A month after the 34-day war against Shiite militia Hezbollah ended, nothing has halted the flood of criticism against the military and political leadership over their handling of a deadly conflict that failed to achieve its main aims.

Two days after Israel's northern army commander resigned, it emerged that embattled army chief Dan Halutz disciplined the head of an armoured brigade for criticising a superior in front of his subordinates during the war.

Colonel Amnon Eshel, head of the seventh brigade, reportedly complained that his immediate boss, General Gal Hirsh, was completely cut off from realities on the ground as his badly-prepared men battled to counter Hezbollah rockets.

“Halutz severely reprimanded Eshel for disrespecting the military hierarchy and suspended him from promotion for two years,” an army said.

The latest incident, revealed two days after General Udi Adam resigned, underscored the level of disarray in the military.

The war left 162 Israelis dead and failed to achieve either main objectives of retrieving two soldiers captured by Hezbollah in a raid on July 12 or halting the guerrillas' barrage of more than 4,000 rocket attacks on the north.

Israel has also weathered heavy criticism abroad for its devastating use of force in Lebanon, where more than 1,200 people were killed and thousands of homes and infrastructure targets were bombed.

Adam's departure as the first official to step down has done little to quell discontent amid calls for further heads to roll calls such as for Prime Minister Ehud Olmert, Halutz and Defence Minister Amir Peretz to go.

In an interview published on Friday, former chief of staff Moshe Yaalon urged them to step down, charging that the entire conflict was misconceived and mismanaged from start to finish.   

"Going to war was scandalous and he is directly responsible for that.
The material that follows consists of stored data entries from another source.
{"compound": "Y2C on diamond(001)", "method": "ML-DFT-r2SCAN", "interfacial energy σ [J m-2]": 2.88}
{"compound": "YNi3 on β-Ga2O3(010)", "method": "ML-DFT-r2SCAN", "interfacial energy σ [J m-2]": -0.92}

crystal  symmetry  functional  remark  highest Γ-point phonon frequency [cm-1]
Ca2NSbZn  P2_1/m, monoclinic  ML-r2SCAN+rVV10  without LO-TO splitting  635
C18H20Ag2N8  P-1, triclinic  ML-r2SCAN  without LO-TO splitting  3281
Sr3CaF8  P-1  ML-r2SCAN  without LO-TO splitting  391
Lu15MoO48W8  P1, triclinic  ML-r2SCAN  without LO-TO splitting  877
B6O12SZn4  I-43m, cubic  ML-r2SCAN  without LO-TO splitting  1067
AlF2H  Cc, monoclinic  ML-r2SCAN  without LO-TO splitting  1827
CoF2·H2O  Pna2_1, orthorhombic  ML-r2SCAN+U+rVV10  without LO-TO splitting  3763
Sr3YTa3GeO14  P21/c  ML-r2SCAN  without LO-TO splitting  889
GaIn6O12PZn3  P3, trigonal  ML-r2SCAN  without LO-TO splitting  738
Al12BaO19  P6_3mc, hexagonal  ML-r2SCAN  without LO-TO splitting  917
MgBW  P4mm  ML-r2SCAN  without LO-TO splitting  660
AlAu2FeO4  C2/m, monoclinic  ML-r2SCAN+U  without LO-TO splitting  691
TlCa(SF4)Cl  P21/c  ML-r2SCAN  without LO-TO splitting  704
CoF6FeRb  C222_1, orthorhombic  ML-r2SCAN+rVV10  without LO-TO splitting  562
Al4CaO13Te3  P-1, triclinic  ML-r2SCAN  without LO-TO splitting  880
Li3Zr2Pd2SF13  P1  ML-r2SCAN  without LO-TO splitting  651
BeGe2HgN4  P2_1, monoclinic  ML-HSEsol  without LO-TO splitting  859
InSn2SF5  P3m1  ML-r2SCAN  without LO-TO splitting  480
AlFeO6SnZn  I-4, tetragonal  ML-r2SCAN  without LO-TO splitting  762
CuGa2IrO10Zn6  R3m, rhombohedral  ML-r2SCAN  without LO-TO splitting  683
MgO6Sr2Tc  Fm-3m, cubic  ML-r2SCAN  without LO-TO splitting  816
In2S4Te  I4/m, tetragonal  ML-r2SCAN+rVV10  without LO-TO splitting  355
Cs2O3Zn2  C2/m, monoclinic  ML-r2SCAN  without LO-TO splitting  604
V2Mo2O11  C2/m  ML-r2SCAN  without LO-TO splitting  1043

| Formula | Symmetry | Method | Hole mass [m_e] |
|---|---|---|---|
| NaCa2Zn2As3 | P63/mmc | ML-r2SCAN | 0.37 |
| At₆Cl₁₀Mn₄Rb₅V | #25 | ML-r²SCAN+U+rVV10 | 3.4 |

The management of the war was a failure and he is responsible for that," Yaalon was quoted as saying in the Haaretz daily when asked if Olmert had to resign.

"The final operation was particularly problematic and he was directly involved in that. He was warned and he did not heed the warnings. Therefore he must resign," Yaalon said.

"Halutz created lack of clarity that rattled the forces in the field, caused a loss of trust and generated chaos," he added.

On Sunday, cabinet ministers are expected to approve a five-man government commission into the war, chaired by retired judge Eliyahu Winograd and made up of two university professors and two retired major generals. 

"It is high time that a commission of inquiry gets underway," Foreign Minister Tzipi Livni told army radio from Washington.

The committee is to examine how the government and defence establishment dealt with the Hezbollah threat in the years before the war as well as during the conflict from July 12 to August 14.

But its powers fall short of a state commission, Israel's most authoritative inquiry that could order police searches. 

Last week, up to 30,000 Israelis in Tel Aviv called for a state commission, but Olmert has said such an inquiry would completely paralyse the leadership at a time of serious threat, including from arch-foe Iran.

An interim report drawn up by a parliamentary sub-committee has accused the government and homefront command of serious failures in everything related to the care and protection of civilians in the north.